According to CNBC, the California-based company is going to have to re-evaluate its stance, but will most likely try again in the future. It isn’t impossible for Robinhood to receive the charter; it’s just extremely difficult. Apple with Goldman Sachs and Google with Citi Bank are two examples of how FinTech companies are able to receive charters, provided they have the right partners.

A company spokesperson told CNBC, “Robinhood will continue to focus on increasing participation in the financial system and challenging the industry to better serve everyone. We appreciate the efforts and collaboration of all the parties we worked with throughout this process.”

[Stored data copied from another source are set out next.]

Q: What does DFT (PBEsol) give for marcasite-type osmium diphosphide (Pnnm) (remark: doubtful)?
A: The hole mass (harmonic mean over directions) is 0.783 m_e.

Task: estimate the RPBE result for Al3P2Sb (I-4m2) (-0.8% biaxial strain parallel to (001)) (remark: doubtful).
Answer: hole mass (harmonic mean over directions) 0.377 m_e

Task: estimate the DFT (PBEsol) result for zinc-blende aluminum phosphide.
Answer: hole mass (harmonic mean over directions) 0.342 m_e, shear modulus (Hill average) 45.99 GPa, Young's modulus (Hill average) 117.3 GPa, elastic constant C11 128.3 GPa and elastic constant C12 66.17 GPa

Q: What does PBE+D3 give for ordered Mg0.5Zn0.5Te (P-4m2) (+0.5% biaxial strain parallel to (001))?
A: The hole mass (harmonic mean over directions) is 0.270 m_e, the energy relative to the unstrained cell is 0.234 meV/atom and the mean in-plane stress, positive in tension is 0.236 GPa.

Task: estimate the DFT (PBE) result for K5Na3O4 (P-43m) (remark: doubtful).
Answer: hole mass (harmonic mean over directions) 5.552 m_e

Q: What does GLLB-SC give for magnesium germanium nitride (R-3m) (+3% biaxial strain parallel to (0001))?
A: The hole mass (harmonic mean over directions) is 0.664 m_e.

Q: What does LDA (VWN) give for CsYTe2 (R-3m)?
A: The hole mass (harmonic mean over directions) is 0.318 m_e.

Task: estimate the DFT (PBEsol) result for AlBPSb (P3m1).
Answer: hole mass (harmonic mean over directions) 0.276 m_e, shear modulus (Hill average) 58.64 GPa, Young's modulus (Hill average) 144.8 GPa, elastic constant C11 181.5 GPa and elastic constant C12 49.06 GPa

First-principles data

orthorhombic Cu2ZnPbS2Se2 (Fmm2) by PET-OMat-S (machine-learned potential) (remark: without LO-TO splitting) => ω_max(Γ) 277 cm^-1
orthorhombic YSc2GaN4 (Cmmm) by rSCAN (remark: doubtful: it includes the strain energy of another functional's geometry) => formation energy from the elements -1.58 eV atom⁻¹
Cu3Ag (I4/mmm), on the lattice of Cu3In by optB88-vdW => calculated electronic band gap 0.00 eV
Mg3Hg3Se5Te (P3m1) by PET-OMAD-S (machine-learned potential) => bulk modulus K 45 GPa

GGA-PBEsol gives orthorhombic Sc2BiTe (Pbcm, No. 57) a rigidity modulus of 38 GPa and a Young's modulus of 95 GPa.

GGA-PBEsol predicts that neutral interstitial H in ferroelectric lithium tantalate in R3c, #161 (40-atom cell) has a largest shift of a host atom of 1.079 Å.
GGA-PBE predicts that a neutral O vacancy (site 1 of 6) in Hf₃ZrO₈ in Amm2, #38 (24-atom cell) has a largest shift of a host atom of 0.099 Å.
GGA-PBE gives a neutral Cu interstitial in ScCuOTe in Pmm2, #25 (32-atom cell) a largest shift of a host atom of 0.604 Å.
GGA-PBE gives neutral interstitial F in InGa₂As₃ in P3m1, #156 (24-atom cell) a largest shift of a host atom of 0.238 Å.
r²SCAN gives a neutral C interstitial in smithsonite (zinc carbonate) (40-atom cell) a largest shift of a host atom of 0.737 Å.
GGA-PBEsol predicts that a neutral H interstitial in RuIr in P-6m2 (36-atom cell) has a largest shift of a host atom of 0.050 Å.
rev-vdW-DF2 gives a neutral Ge interstitial in Ge₂InSbSe₅ in P3m1, #156 (36-atom cell) a largest shift of a host atom of 0.541 Å.
rev-vdW-DF2 gives a neutral Mo interstitial in WMoTe₄ in P-6m2, #187 (24-atom cell) a largest shift of a host atom of 1.495 Å.
GGA-PBE gives neutral interstitial Li in zinc silicon nitride in R3m, #160 (28-atom cell) a largest shift of a host atom of 2.015 Å.
GGA-PBE predicts that a neutral H interstitial in Ru2B3 in P63/mmc (40-atom cell) has a largest shift of a host atom of 0.044 Å.
GGA-PBEsol gives neutral interstitial Li in Pb₂SnSe₃ in P-3m1, #164 (24-atom cell) a largest shift of a host atom of 0.262 Å.
GGA-PBEsol gives a neutral Li interstitial in CaCH2O3Cl in C2/m (32-atom cell) a largest shift of a host atom of 1.512 Å.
compound & space group & functional & result & experimental value \\
\hline
Sr2TiMoO6 & I4/m, no. 87 & r2SCAN+U & net spin moment 0.00 μB per atom & - \\
(C4H8O2)(I2) & C2/m, no. 12 & r2SCAN+D4 & formation energy -0.29 eV/atom & - \\
Li5ON & P6_3/mmc, no. 194 & HSE & calculated bandgap energy 3.72 eV & - \\
LaGdC4 & Cmmm, no. 65 & r²SCAN & formation energy -0.28 eV/atom & - \\
La3BeO & Pm-3m, no. 221 & r²SCAN & net spin moment 0.00 μB per atom & - \\
Mn3Fe2Se6 & P-3m1 & r²SCAN & mean atomic volume 22.2 A^3/atom & - \\
CsNaCrO4 & P63 & r2SCAN+rVV10 & rigidity modulus 9 GPa; Young modulus 25 GPa & - \\
Sr2YNbO6 & P2_1/c, no. 14 & HSE & calculated Eg^dir 4.97 eV; D_calc 5.38 g/cm^3; formation energy with respect to competing phases -17 meV per atom & band gap = 3.9 eV (powder, diffuse reflectance) \\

Cd5HgSTe5 in P3m1 was studied in GGA-PBE, where its calculated gap between filled and empty levels equals 0.000 eV.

First-principles data

When Y3SbSe2 (#71) is calculated with r2SCAN, the G is 41 GPa and the elastic modulus (E) is 104 GPa.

DFT results

HgSnN2 (space group R3m) by PET-MAD-S 1.6 (machine-learned potential) (remark: without LO-TO splitting) → maximum zone-center phonon frequency (no LO-TO splitting) 630 1/cm
Er2Ti2Ni15 (space group No. 166) by GGA-PBE → a 8.277 Å, cell parameter along the c axis 12.31 Å
reidite (ZrSiO4) (space group I41/a) by PET-OMat-S (machine-learned potential) → atomic volume 10.1 A^3/atom; vs lab value: volume 9.81 Å³/atom (diffraction)
CsVBr3 (space group No. 194), without spin polarization by GGA-PBE (remark: doubtful: it includes the strain energy of another functional's geometry) → energy difference E − EFM (reference initialized as FM) 1295 meV per V atom
HfZrNb2O8 (space group No. 6) by GGA-PBE → heat of formation -2.92 eV atom⁻¹
vacancy-ordered double perovskite Rb2SnCl6 (space group Fm-3m), -3% uniaxial strain along [110] by r²SCAN (remark: doubtful) → hole eff. mass (directional harmonic avg.) 1.453 m_0
BiGaSe2Te (space group No. 156), P = 1.5 GPa by LDA → atomic volume 24.4 A^3/atom
ordered In0.5Ga0.5Se, 2D form by PET-OMAD-S+D3(BJ) (machine-learned potential) (remark: without LO-TO splitting) → maximum zone-center phonon frequency (no LO-TO splitting) 270 1/cm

In addition to Apple and Google, Square and Varo Money have also applied for some type of banking license. Square has gone after a special industrial loan company license and Varo Money, a mobile-only banking startup, has already received initial approval from the OCC for its banking operations. It still needs the OCC to give its final blessing, and both entities will still need to receive approval from the Federal Deposit Insurance Company.

About a year ago, Robinhood launched checking and savings account services that it said were not banking alternatives, despite having the look and feel of being the same. This move didn’t go over well with the banking community or with some lawmakers, and the plans had to be squashed. Any financial moves it tries to make are immediately going to be flagged, and the company is going to have to take a more sensible approach to its service expansion plans if it wants them to be taken seriously.